TensorFlow Profiler in practice: Optimizing TensorFlow models on AMD GPUs

TensorFlow Profiler in practice: Optimizing TensorFlow models on AMD GPUs#

June 18, 2024 by Fabricio Flores.

5 min read. | 1131 total words.

AI/ML, Profiling, HPC

AI, HPC

Introduction#

TensorFlow Profiler consists of a set of tools designed to measure resource utilization and performance during the execution of TensorFlow models. It offers insights into how a model interacts with hardware resources, including execution time and memory usage. TensorFlow Profiler helps in pinpointing performance bottlenecks, allowing us to fine-tune the execution of models for improved efficiency and faster outcomes which can be crucial in scenarios where near-real-time predictions are required.

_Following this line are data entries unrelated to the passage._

{"compound": "Y2Pd3Al5", "space_group": "Ibam", "method": "r²SCAN", "volume-normalized absorption cross section of a small nanosphere in water (400–700 nm) [μm²/μm³]": 19, "volume-normalized absorption cross section of a small nanosphere in water (700–1350 nm) [μm²/μm³]": 5.7}
{"compound": "Mg-Ag-Au-Ga compound MgAgAuGa", "space_group": "No. 216", "method": "r²SCAN", "volume-normalized absorption cross section of a small nanosphere in water (400–700 nm) [μm²/μm³]": 10, "volume-normalized absorption cross section of a small nanosphere in water (700–1350 nm) [μm²/μm³]": 5.6}
{"compound": "Ti-Fe-In compound Ti3Fe2In", "space_group": "No. 123", "method": "r²SCAN", "volume-normalized absorption cross section of a small nanosphere in water (400–700 nm) [μm²/μm³]": 12, "volume-normalized absorption cross section of a small nanosphere in water (700–1350 nm) [μm²/μm³]": 4.7}
{"compound": "ZnTi4SbN2", "space_group": "No. 187", "method": "r²SCAN", "volume-normalized absorption cross section of a small nanosphere in water (400–700 nm) [μm²/μm³]": 17, "volume-normalized absorption cross section of a small nanosphere in water (700–1350 nm) [μm²/μm³]": 4.9}
{"compound": "Sr3PtCu", "space_group": "P21/m", "method": "r²SCAN", "volume-normalized absorption cross section of a small nanosphere in water (400–700 nm) [μm²/μm³]": 30, "volume-normalized absorption cross section of a small nanosphere in water (700–1350 nm) [μm²/μm³]": 11}
{"compound": "Sc6PSe5", "space_group": "No. 12", "method": "r²SCAN", "volume-normalized absorption cross section of a small nanosphere in water (400–700 nm) [μm²/μm³]": 23, "volume-normalized absorption cross section of a small nanosphere in water (700–1350 nm) [μm²/μm³]": 12}
{"compound": "BaMg2CoH8 (barium magnesium cobalt hydride)", "space_group": "No. 164", "method": "r²SCAN", "volume-normalized absorption cross section of a small nanosphere in water (400–700 nm) [μm²/μm³]": 6.3, "volume-normalized absorption cross section of a small nanosphere in water (700–1350 nm) [μm²/μm³]": 29}
{"compound": "YAg2Sn3Se6 (yttrium silver tin selenide)", "space_group": "No. 12", "method": "r²SCAN+rVV10", "volume-normalized absorption cross section of a small nanosphere in water (400–700 nm) [μm²/μm³]": 6.7, "volume-normalized absorption cross section of a small nanosphere in water (700–1350 nm) [μm²/μm³]": 3.3}
{"compound": "La4BBr5", "space_group": "No. 12", "method": "r²SCAN+rVV10", "volume-normalized absorption cross section of a small nanosphere in water (400–700 nm) [μm²/μm³]": 13, "volume-normalized absorption cross section of a small nanosphere in water (700–1350 nm) [μm²/μm³]": 11}
{"compound": "Ba2AgTe (barium silver telluride)", "space_group": "No. 63", "method": "r²SCAN+rVV10", "volume-normalized absorption cross section of a small nanosphere in water (400–700 nm) [μm²/μm³]": 16, "volume-normalized absorption cross section of a small nanosphere in water (700–1350 nm) [μm²/μm³]": 14}
{"compound": "MgAu2Bi", "space_group": "P4/mmm", "method": "r²SCAN", "volume-normalized absorption cross section of a small nanosphere in water (400–700 nm) [μm²/μm³]": 11, "volume-normalized absorption cross section of a small nanosphere in water (700–1350 nm) [μm²/μm³]": 4.0}
{"compound": "Li-Pd-Au-Cd compound Li2PdAuCd4", "space_group": "No. 123", "method": "r²SCAN", "volume-normalized absorption cross section of a small nanosphere in water (400–700 nm) [μm²/μm³]": 29, "volume-normalized absorption cross section of a small nanosphere in water (700–1350 nm) [μm²/μm³]": 1.6}
{"compound": "Mg-Pd-In compound Mg5Pd4In", "space_group": "No. 123", "method": "r²SCAN", "volume-normalized absorption cross section of a small nanosphere in water (400–700 nm) [μm²/μm³]": 20, "volume-normalized absorption cross section of a small nanosphere in water (700–1350 nm) [μm²/μm³]": 2.8}
{"compound": "CaRhPdAs2 (calcium rhodium palladium arsenide)", "space_group": "No. 119", "method": "r²SCAN", "volume-normalized absorption cross section of a small nanosphere in water (400–700 nm) [μm²/μm³]": 20, "volume-normalized absorption cross section of a small nanosphere in water (700–1350 nm) [μm²/μm³]": 7.7}
{"compound": "Co-Ru-Al compound CoRu2Al3", "space_group": "No. 123", "method": "r²SCAN", "volume-normalized absorption cross section of a small nanosphere in water (400–700 nm) [μm²/μm³]": 22, "volume-normalized absorption cross section of a small nanosphere in water (700–1350 nm) [μm²/μm³]": 7.6}
{"compound": "ordered Hf0.5Ti0.5Ru", "space_group": "No. 225", "method": "r²SCAN", "volume-normalized absorption cross section of a small nanosphere in water (400–700 nm) [μm²/μm³]": 8.0, "volume-normalized absorption cross section of a small nanosphere in water (700–1350 nm) [μm²/μm³]": 3.8}
{"compound": "half-Heusler IrHfAs", "method": "r²SCAN", "volume-normalized absorption cross section of a small nanosphere in water (400–700 nm) [μm²/μm³]": 4.3, "volume-normalized absorption cross section of a small nanosphere in water (700–1350 nm) [μm²/μm³]": 1.4}
{"compound": "Ba-Cu-Ga compound Ba2CuGa7", "space_group": "No. 115", "method": "r²SCAN", "volume-normalized absorption cross section of a small nanosphere in water (400–700 nm) [μm²/μm³]": 13, "volume-normalized absorption cross section of a small nanosphere in water (700–1350 nm) [μm²/μm³]": 5.8}
{"compound": "marcasite CoS2", "method": "r²SCAN", "volume-normalized absorption cross section of a small nanosphere in water (400–700 nm) [μm²/μm³]": 10, "volume-normalized absorption cross section of a small nanosphere in water (700–1350 nm) [μm²/μm³]": 9.8}
{"compound": "Al3IrRhNiZr3", "space_group": "No. 174", "method": "r²SCAN", "volume-normalized absorption cross section of a small nanosphere in water (400–700 nm) [μm²/μm³]": 13, "volume-normalized absorption cross section of a small nanosphere in water (700–1350 nm) [μm²/μm³]": 4.1}
{"compound": "YIrC2", "space_group": "Amm2", "method": "r²SCAN", "volume-normalized absorption cross section of a small nanosphere in water (400–700 nm) [μm²/μm³]": 15, "volume-normalized absorption cross section of a small nanosphere in water (700–1350 nm) [μm²/μm³]": 4.9}
{"compound": "Pd-Pt-Cu compound PdPt2Cu", "space_group": "No. 74", "method": "r²SCAN", "volume-normalized absorption cross section of a small nanosphere in water (400–700 nm) [μm²/μm³]": 15, "volume-normalized absorption cross section of a small nanosphere in water (700–1350 nm) [μm²/μm³]": 2.5}
{"compound": "V-W-Mn compound V4WMn5", "space_group": "No. 123", "method": "r²SCAN", "volume-normalized absorption cross section of a small nanosphere in water (400–700 nm) [μm²/μm³]": 9.9, "volume-normalized absorption cross section of a small nanosphere in water (700–1350 nm) [μm²/μm³]": 5.8}
{"compound": "CrFe2B4 (chromium iron boride)", "space_group": "No. 71", "method": "r²SCAN", "volume-normalized absorption cross section of a small nanosphere in water (400–700 nm) [μm²/μm³]": 13, "volume-normalized absorption cross section of a small nanosphere in water (700–1350 nm) [μm²/μm³]": 4.6}
{"compound": "Ta-Nb-Mo compound Ta4Nb3Mo4", "space_group": "No. 12", "method": "r²SCAN", "volume-normalized absorption cross section of a small nanosphere in water (400–700 nm) [μm²/μm³]": 12, "volume-normalized absorption cross section of a small nanosphere in water (700–1350 nm) [μm²/μm³]": 4.1}
{"compound": "Mg-Pd compound Mg3Pd5", "space_group": "No. 55", "method": "r²SCAN", "volume-normalized absorption cross section of a small nanosphere in water (400–700 nm) [μm²/μm³]": 21, "volume-normalized absorption cross section of a small nanosphere in water (700–1350 nm) [μm²/μm³]": 4.6}
{"compound": "Sr2Pd21As6 (strontium palladium arsenide)", "space_group": "No. 225", "method": "r²SCAN", "volume-normalized absorption cross section of a small nanosphere in water (400–700 nm) [μm²/μm³]": 20, "volume-normalized absorption cross section of a small nanosphere in water (700–1350 nm) [μm²/μm³]": 4.6}
{"compound": "ordered YGe0.25Si0.75", "space_group": "No. 25", "method": "r²SCAN", "volume-normalized absorption cross section of a small nanosphere in water (400–700 nm) [μm²/μm³]": 12, "volume-normalized absorption cross section of a small nanosphere in water (700–1350 nm) [μm²/μm³]": 7.5}
{"compound": "SrMnAl3", "space_group": "Pm-3m", "method": "r²SCAN", "volume-normalized absorption cross section of a small nanosphere in water (400–700 nm) [μm²/μm³]": 11, "volume-normalized absorption cross section of a small nanosphere in water (700–1350 nm) [μm²/μm³]": 4.3}
{"compound": "Ca-Sc-Ti-Ir compound CaScTiIr2", "space_group": "No. 119", "method": "r²SCAN", "volume-normalized absorption cross section of a small nanosphere in water (400–700 nm) [μm²/μm³]": 14, "volume-normalized absorption cross section of a small nanosphere in water (700–1350 nm) [μm²/μm³]": 6.3}
{"compound": "Al2PtIrFe2Mn2", "space_group": "No. 115", "method": "r²SCAN", "volume-normalized absorption cross section of a small nanosphere in water (400–700 nm) [μm²/μm³]": 13, "volume-normalized absorption cross section of a small nanosphere in water (700–1350 nm) [μm²/μm³]": 4.4}
{"compound": "La4Ir2S", "space_group": "C2/m", "method": "r²SCAN", "volume-normalized absorption cross section of a small nanosphere in water (400–700 nm) [μm²/μm³]": 12, "volume-normalized absorption cross section of a small nanosphere in water (700–1350 nm) [μm²/μm³]": 9.7}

Machine learning algorithms, particularly deep neural networks, have high computational requirements. It’s crucial to assess the performance of a machine learning application to ensure that the most optimized version of a model is being executed. This blog demonstrates how to use the TensorFlow Profiler tool on AMD hardware through an example of training an autoencoder model, collecting device traces, and modifying the autoencoder’s architecture based on the analysis of the profiler data. For more information about TensorFlow Profiler, see Optimize TensorFlow using the Profiler.

Find the resources related to this blog post in the GitHub folder.

Prerequisites#

These are the requirements and instructions needed to follow along with this blog:

OS and hardware#

The following describes the supported OS and hardware environment recommended to run the examples in this blog post.

AMD accelerator or GPU: Refer to the list of supported operating systems and hardware in ROCm documentation at System requirements (Linux).
ROCm 6.0: Refer to ROCm installation instructions.
Docker: Use Docker engine for Ubuntu.
TensorFlow and TensorBoard: Use the official ROCm Docker image rocm/tensorflow:rocm6.0-tf2.12-runtime with TensorFlow 2.12 support.

Running this blog#

Using Docker is the easiest and most reliable way to set up the required environment.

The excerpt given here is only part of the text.